Maria Morgunova, Kirsten Westphal

Offshore Hydrocarbon Resources in the Arctic

From Cooperation to Confrontation in an Era of Geopolitical and Economic Turbulence?

SWP Research Paper 2016/RP 03, February 2016, 30 Pages

The Arctic region has been an area of low tension since the end of the Cold War. This observation is important because the run on hydrocarbons in the Arctic has not resulted in increased rivalries as expected. The outcomes have been international joint ventures in oil and gas project on the economic side and a strengthening of Arctic governance in the political realm. Since 2014, the situation has changed rapidly. Economic interests in hydrocarbon development are increasingly diverging between the five Arctic coastal states. The geopolitical situation between Russia and the West after the annexation of Crimea and military conflict in Ukraine affect the Arctic. There is the danger of falling back to old times when the Arctic was a highly strategic and militarised zone. The sanctions on Russian offshore oil development in the Arctic add to that. Potential long-lead effects of the sanctions, coinciding with relatively low oil prices, can seriously harm the long-term development of oil and gas fields in the Arctic. Joint energy projects had been a stabilising factor in the past.

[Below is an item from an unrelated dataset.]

Zr₄HfSb₄ (space group Cmcm, no. 63); PBEsol, harmonic; lowest optical phonon at Γ (negative if imaginary) by PBEsol 57 cm⁻¹; highest phonon at Γ without the LO shift by PBEsol 258 cm⁻¹; lowest phonon among the waves that double the cell (negative if imaginary) by PBEsol 44 cm⁻¹; most imaginary phonon (negative, or 0 if there is none) by PBEsol 0 cm⁻¹; top of the phonon spectrum by PBEsol 258 cm⁻¹; mean phonon frequency by PBEsol 139 cm⁻¹
Ta₂Sr₂Ba₂O₉ (space group P-3m1, no. 164); PBEsol, harmonic; lowest optical phonon at Γ (negative if imaginary) by PBEsol -125 cm⁻¹; highest phonon at Γ without the LO shift by PBEsol 831 cm⁻¹; lowest phonon among the waves that double the cell (negative if imaginary) by PBEsol -131 cm⁻¹; most imaginary phonon (negative, or 0 if there is none) by PBEsol -131 cm⁻¹; top of the phonon spectrum by PBEsol 847 cm⁻¹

The paper discusses the increasing levels of instability in both economics and politics in the Arctic and the mutually reinforcing effects on international politics. We come to the conclusion that a “loss of a cooperative spirit” can be observed. We argue that these dynamics challenge stable and predictable relations, which work against a sustainable Arctic development that takes the global commons, the environment and the climate into consideration.

From a German and EU perspective, there are far-reaching future implications for the security of energy supply, as two of its major suppliers, Norway and Russia, have their resource bases in the Arctic.